What to do:
List, in order, the steps that the mailing list post about CF and Gentoo gives in the paragraph starting "Then, add a new drive", leaving out the result they lead to.

Extracted text:
* * * *
Re: [gentoo-user] CF and Gentoo

2008-09-28 Thread Simon

4A. Best method to duplicate the CF card live while the system
is running.


Best method I now which is near effort-less, but requires preparation is to 
setup your drive initially as a RAID-1 mirror but force it to have only one 
drive (if you don't want it mirrored all the time).


Then, add a new drive to the RAID-1 and watch the synchronization.  Once 
finished, take the drive out by failing it cleanly then by removing it, and you 
have an integral raid-mirrored copy of your original drive while it was running.


On my own home-gateway, I used this to burn the latest state of the system to 
disk, and I used usb keys as main drives.  At boot, it would pick up which ever 
is in most current state and update the other.  And later in my local script, I 
would fail the hard drive so this gateway would become completely silent, except 
for the fan. (Noise was a big factor in my setup as it uses real old hardware)
* * * *
Data provided:

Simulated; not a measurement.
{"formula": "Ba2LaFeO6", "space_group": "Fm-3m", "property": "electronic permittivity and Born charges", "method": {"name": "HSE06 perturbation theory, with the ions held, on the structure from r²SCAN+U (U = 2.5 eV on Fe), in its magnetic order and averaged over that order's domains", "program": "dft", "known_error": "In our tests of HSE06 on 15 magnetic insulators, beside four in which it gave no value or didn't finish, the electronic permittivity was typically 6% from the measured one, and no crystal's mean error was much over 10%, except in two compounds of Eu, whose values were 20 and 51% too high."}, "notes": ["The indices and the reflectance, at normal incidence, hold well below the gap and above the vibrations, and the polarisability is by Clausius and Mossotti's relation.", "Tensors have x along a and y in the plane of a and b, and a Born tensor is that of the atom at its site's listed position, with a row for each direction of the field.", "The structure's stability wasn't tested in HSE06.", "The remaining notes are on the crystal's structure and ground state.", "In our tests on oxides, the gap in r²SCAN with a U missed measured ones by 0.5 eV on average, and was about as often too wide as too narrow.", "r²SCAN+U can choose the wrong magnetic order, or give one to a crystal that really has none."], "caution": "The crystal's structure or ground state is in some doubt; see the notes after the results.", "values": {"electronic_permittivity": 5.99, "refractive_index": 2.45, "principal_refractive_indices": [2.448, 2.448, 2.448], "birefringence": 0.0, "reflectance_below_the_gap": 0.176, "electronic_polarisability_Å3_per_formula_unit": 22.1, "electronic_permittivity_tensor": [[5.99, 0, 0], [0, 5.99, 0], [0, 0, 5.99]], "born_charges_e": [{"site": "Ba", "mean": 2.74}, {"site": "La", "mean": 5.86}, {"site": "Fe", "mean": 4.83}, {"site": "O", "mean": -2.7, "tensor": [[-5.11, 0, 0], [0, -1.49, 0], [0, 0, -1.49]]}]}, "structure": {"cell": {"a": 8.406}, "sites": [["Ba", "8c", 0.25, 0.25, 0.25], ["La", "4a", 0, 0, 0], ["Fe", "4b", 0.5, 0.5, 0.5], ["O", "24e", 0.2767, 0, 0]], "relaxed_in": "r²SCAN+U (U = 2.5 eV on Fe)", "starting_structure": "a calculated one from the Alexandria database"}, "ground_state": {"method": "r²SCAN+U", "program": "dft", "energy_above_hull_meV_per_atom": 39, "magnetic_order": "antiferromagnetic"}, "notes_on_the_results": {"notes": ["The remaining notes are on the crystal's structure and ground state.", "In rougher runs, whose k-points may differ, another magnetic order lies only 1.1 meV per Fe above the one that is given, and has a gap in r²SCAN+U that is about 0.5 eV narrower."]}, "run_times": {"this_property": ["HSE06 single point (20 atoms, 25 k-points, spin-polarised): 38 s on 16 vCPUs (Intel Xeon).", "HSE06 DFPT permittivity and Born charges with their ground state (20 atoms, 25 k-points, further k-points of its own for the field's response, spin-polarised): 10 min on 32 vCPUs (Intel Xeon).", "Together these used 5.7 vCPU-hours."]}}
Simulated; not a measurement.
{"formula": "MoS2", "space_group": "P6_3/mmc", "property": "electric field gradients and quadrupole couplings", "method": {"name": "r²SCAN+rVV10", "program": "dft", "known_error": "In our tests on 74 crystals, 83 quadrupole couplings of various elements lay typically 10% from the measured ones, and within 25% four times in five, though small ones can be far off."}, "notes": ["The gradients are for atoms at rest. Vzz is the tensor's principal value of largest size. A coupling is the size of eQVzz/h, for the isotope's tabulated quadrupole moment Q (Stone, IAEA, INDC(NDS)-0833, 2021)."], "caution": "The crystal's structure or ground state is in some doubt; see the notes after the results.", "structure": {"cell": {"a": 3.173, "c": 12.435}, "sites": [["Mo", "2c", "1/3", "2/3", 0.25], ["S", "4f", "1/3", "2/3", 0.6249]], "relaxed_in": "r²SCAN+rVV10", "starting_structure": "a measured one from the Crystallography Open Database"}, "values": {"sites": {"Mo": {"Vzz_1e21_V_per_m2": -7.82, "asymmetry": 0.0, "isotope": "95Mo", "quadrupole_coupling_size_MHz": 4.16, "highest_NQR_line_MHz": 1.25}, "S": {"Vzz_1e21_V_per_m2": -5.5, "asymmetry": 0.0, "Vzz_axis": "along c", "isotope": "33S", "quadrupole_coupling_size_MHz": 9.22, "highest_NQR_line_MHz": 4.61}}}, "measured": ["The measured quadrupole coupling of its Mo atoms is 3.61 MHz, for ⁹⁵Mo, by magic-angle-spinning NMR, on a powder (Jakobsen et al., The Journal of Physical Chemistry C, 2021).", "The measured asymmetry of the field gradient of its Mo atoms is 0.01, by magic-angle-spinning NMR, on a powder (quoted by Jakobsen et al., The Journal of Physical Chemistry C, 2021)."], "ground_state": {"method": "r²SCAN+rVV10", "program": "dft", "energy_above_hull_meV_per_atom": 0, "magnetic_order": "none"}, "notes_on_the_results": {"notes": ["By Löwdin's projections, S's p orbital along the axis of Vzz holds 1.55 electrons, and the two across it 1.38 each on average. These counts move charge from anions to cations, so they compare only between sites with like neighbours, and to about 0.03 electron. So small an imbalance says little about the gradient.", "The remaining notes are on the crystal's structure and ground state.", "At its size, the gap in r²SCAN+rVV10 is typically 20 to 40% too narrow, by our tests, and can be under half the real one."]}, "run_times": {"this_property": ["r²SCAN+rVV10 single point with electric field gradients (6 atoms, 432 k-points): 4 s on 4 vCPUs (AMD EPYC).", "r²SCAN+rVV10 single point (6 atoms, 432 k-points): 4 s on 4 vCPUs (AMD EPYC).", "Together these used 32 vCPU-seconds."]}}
* * * *
Answer space:
- Add a new drive to the RAID-1.
- Watch the synchronization.
- Once it is finished, fail the drive cleanly.
- Then remove the drive.